# What needs to be done
Each line below from the one containing "distance 1.427 angstrom" through the one containing "Å³ per atom" should be output exactly as it stands, and no other line should appear.

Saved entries
________________________________________

r²SCAN+D3(BJ) predicts that ordered SnS1.5Se0.5 (P-3m1) has a volume per atom of 23.9 Å^3/atom.
PET-OMAD-S (machine-learned potential) predicts that InZn5 (P4/mmm) has a volume per atom of 16.1 Å^3/atom.
r2SCAN gives In3NAs2 (I-4m2) a volume per atom of 23.5 Å^3/atom.
PET-OMAD-S (machine-learned potential) gives Ag5In (P4/mmm) a volume per atom of 17.6 Å^3/atom.
BEEF-vdW gives Rb2GeF2Cl4 (C2/m) a volume per atom of 27.2 Å^3/atom.
r2SCAN predicts that TiNbN2 (Pmma) has a volume per atom of 10.1 Å^3/atom.
r2SCAN gives LaCN2Br (P21/m) a volume per atom of 17.0 Å^3/atom.
HSE06 gives alpha-Ti (P63/mmc) a volume per atom of 17.2 Å^3/atom. In experiments on Ti (P63/mmc), the volume is 17.66 Å³/atom (diffraction).
PET-OMat-S (machine-learned potential) gives MnAl2 (P4/mmm) a volume per atom of 16.0 Å^3/atom.
HISS predicts that Be3Hg2SSe4 (R3m) has a volume per atom of 20.7 Å^3/atom.
r2SCAN gives CuAgAl10 (C2/m) a volume per atom of 15.6 Å^3/atom.
LAK gives AlGeO3 (P-31m) (at 2.5 GPa) a volume per atom of 11.7 Å^3/atom.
Calculated properties

We ran PBE on RbAgSe (No. 194) and found that its magnetic moment per atom is 0.00 μ_B/atom.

First-principles data

Formula  Symmetry  System  experiment  Method  Remark  Result
GeCSi6  R3  -  -  LAK  -  density of states within about 0.4 eV of the Fermi energy 0.091 states/eV per atom
HfZr2CN2(010) surface  Immm  film thickness 9.2 Å  -  PBE  -  mean nearest-neighbour (NN) spacing 2.205 angstrom; z_max − z_min of the slab's atomic positions 7.010 angstrom; min. internuclear distance 2.119 angstrom
orthorhombic indium(II) sulfide(001) surface  -  film thickness 7.9 Å  -  PBEsol  -  ionisation energy 5.56 eV
Si4GeC3  P-43m  point defect Al_Si, site fraction 1/16  -  PBE  -  cell parameter a 4.707 angstrom; mean dopant–neighbour distance over the 4 closest atoms 2.148 angstrom; lattice volume change on a per-atom basis 0.511 %
Ga3Se2S  Cm  2D sheet, 2L  -  PBE+D3(BJ)  -  ionisation energy 5.61 eV
TiTaC2(110) surface  P4/mmm  film thickness 13.3 Å  -  r2SCAN  -  density of states within about 0.2 eV of the Fermi energy 0.291 states/eV per atom
sodium cuprate(III)  C2/m  (010) facet, film thickness 6.9 Å  -  PBE  -  mean nearest-neighbour (NN) spacing 1.863 angstrom; z_max − z_min of the slab's atomic positions 6.106 angstrom; min. internuclear distance 1.427 angstrom
TiTaAl4  Amm2  -  -  PET-OMat-S (machine-learned potential)  -  lowest zone-center optical phonon frequency (negative if imaginary) 161.1 1/cm
hexagonal ReB2  P63/mmc  Se substituting for B, 1 in 16  -  PBEsol  doubtful: it includes the strain energy of another functional's geometry  energy of substitution 4.93 eV
SbPbAsO6(11-20) surface  P312  film thickness 10.4 Å  -  PBEsol  -  E_vac − E_CBM 4.57 eV
RbMgBO3  P63/mmc  point defect Ge_B, site fraction 1/6  -  PBEsol+D3  -  calculated largest gap near EF 2.505 eV; calculated energy gap between occupied and unoccupied states 0.785 eV
hexagonal Na3P  P63/mmc  (0001) surface, 13.2 Å film  -  PBE  -  γ_surf 0.32 J/m²
CdCl2-type anhydrous magnesium chloride  -  point defect Se_Cl, 12.5% Se doping, +2% biaxial strain in the (0001) plane  -  PBE+D3(BJ)  -  total magnetic moment per cell 1 Bohr magnetons; maximum spin magnetic moment on a single atom 0.471 Bohr magnetons
rubidium graphite  P6/mmm  -  -  MACE-MPA-0 (machine-learned potential)  -  bulk elastic modulus 94 GPa
Sc2CuAg  Fm-3m  -  -  PET-OMat-S (machine-learned potential)  -  elastic-constant Debye temperature TD 273.6 K
TaWS3Se  P3m1  point defect As_Se, site fraction 1/4  -  PET-OMAD-S (machine-learned potential)  doubtful: it includes the strain energy of another functional's geometry  energy of substitution 1.14 eV
fluorite-type PtGa2  Fm-3m  Pb substituting for Pt, 1 in 8  -  r2SCAN  -  density of states within about 0.4 eV of the Fermi energy 0.351 states/eV per atom
yttrium orthoniobate  P21  neutral point defect V_O (site 1 of 4), 24 atoms per supercell, pure elements as reference  -  revPBE  doubtful: it includes the strain energy of another functional's geometry  formation enthalpy 5.12 eV
body-centered cubic titanium  -  -  -  optB88-vdW  -  density of states within about 0.4 eV of the Fermi energy 2.243 states/eV per atom
Ba3TiMoO8  R3m  -  -  PBE  -  atomic volume 17.7 Å³ per atom
Pt2In3Sn  R3m  point defect Ag_In (site 1 of 3), 16.7% Ag doping  -  PBE  -  cell parameter a 4.582 angstrom; cell parameter along the c axis 22.28 angstrom; mean dopant–neighbour distance over the 4 closest atoms 2.802 angstrom; lattice volume change on a per-atom basis -1.740 %
PdTa2Se5  Cmcm  -  -  r2SCAN+D3(BJ)  -  density of states within about 0.4 eV of the Fermi energy 0.182 states/eV per atom
ordered Hf6AsS9.5Se1.5  P1  distant dopant pair  -  MACE-MPA-0+D3(BJ) (machine-learned potential)  -  pair association energy (negative favors association) 0.027 eV
lead hafnium oxide(001) surface  Pnma  film thickness 5.8 Å  bulk PbHfO3 (perovskite, Pbam): band gap = 3.4 eV (optical measurement)  PBEsol  -  calculated Eg (direct) 3.567 eV
ordered MgTe0.25Se0.75(11-20) surface  R3m  film thickness 4.3 Å  -  SCAN  -  calculated Eg (direct) 3.501 eV
ordered Al0.5Ga0.5B5N5As  P1  -  -  r2SCAN+D3(BJ)  -  calculated VBM–CBM gap 0.00 eV
TaMoS2Se2  P3m1  -  -  PBE  doubtful  density of states within about 0.4 eV of the Fermi energy 0.352 states/eV per atom
Ge3C  R3m  -  -  PBE  -  density of states within about 0.4 eV of the Fermi energy 0.149 states/eV per atom
InAl2SbAs2(100) surface  Imm2  film thickness 6.3 Å  -  HSE06  -  ionisation energy 5.36 eV
α-trigermanium tetranitride  -  neutral point defect V_Ge (site 2 of 2), nitrogen-rich, 28 atoms/cell  -  PBEsol  doubtful: it includes the strain energy of another functional's geometry  formation enthalpy 9.24 eV
ordered Ni2Ge0.5Si0.5(010) surface  Pmn21  film thickness 5.0 Å  -  PBEsol  -  mean nearest-neighbour (NN) spacing 2.284 angstrom; z_max − z_min of the slab's atomic positions 4.253 angstrom; min. internuclear distance 2.189 angstrom
ordered Hf0.25Ti0.25Zr0.5O2  P1  -  -  PBEsol0  doubtful: it includes the strain energy of another functional's geometry  ΔH_mix relative to HfZrO4 (Pc) and TiZrO4 (Pc) 16.61 meV/atom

________________________________________

# Answer area
sodium cuprate(III)  C2/m  (010) facet, film thickness 6.9 Å  -  PBE  -  mean nearest-neighbour (NN) spacing 1.863 angstrom; z_max − z_min of the slab's atomic positions 6.106 angstrom; min. internuclear distance 1.427 angstrom
TiTaAl4  Amm2  -  -  PET-OMat-S (machine-learned potential)  -  lowest zone-center optical phonon frequency (negative if imaginary) 161.1 1/cm
hexagonal ReB2  P63/mmc  Se substituting for B, 1 in 16  -  PBEsol  doubtful: it includes the strain energy of another functional's geometry  energy of substitution 4.93 eV
SbPbAsO6(11-20) surface  P312  film thickness 10.4 Å  -  PBEsol  -  E_vac − E_CBM 4.57 eV
RbMgBO3  P63/mmc  point defect Ge_B, site fraction 1/6  -  PBEsol+D3  -  calculated largest gap near EF 2.505 eV; calculated energy gap between occupied and unoccupied states 0.785 eV
hexagonal Na3P  P63/mmc  (0001) surface, 13.2 Å film  -  PBE  -  γ_surf 0.32 J/m²
CdCl2-type anhydrous magnesium chloride  -  point defect Se_Cl, 12.5% Se doping, +2% biaxial strain in the (0001) plane  -  PBE+D3(BJ)  -  total magnetic moment per cell 1 Bohr magnetons; maximum spin magnetic moment on a single atom 0.471 Bohr magnetons
rubidium graphite  P6/mmm  -  -  MACE-MPA-0 (machine-learned potential)  -  bulk elastic modulus 94 GPa
Sc2CuAg  Fm-3m  -  -  PET-OMat-S (machine-learned potential)  -  elastic-constant Debye temperature TD 273.6 K
TaWS3Se  P3m1  point defect As_Se, site fraction 1/4  -  PET-OMAD-S (machine-learned potential)  doubtful: it includes the strain energy of another functional's geometry  energy of substitution 1.14 eV
fluorite-type PtGa2  Fm-3m  Pb substituting for Pt, 1 in 8  -  r2SCAN  -  density of states within about 0.4 eV of the Fermi energy 0.351 states/eV per atom
yttrium orthoniobate  P21  neutral point defect V_O (site 1 of 4), 24 atoms per supercell, pure elements as reference  -  revPBE  doubtful: it includes the strain energy of another functional's geometry  formation enthalpy 5.12 eV
body-centered cubic titanium  -  -  -  optB88-vdW  -  density of states within about 0.4 eV of the Fermi energy 2.243 states/eV per atom
Ba3TiMoO8  R3m  -  -  PBE  -  atomic volume 17.7 Å³ per atom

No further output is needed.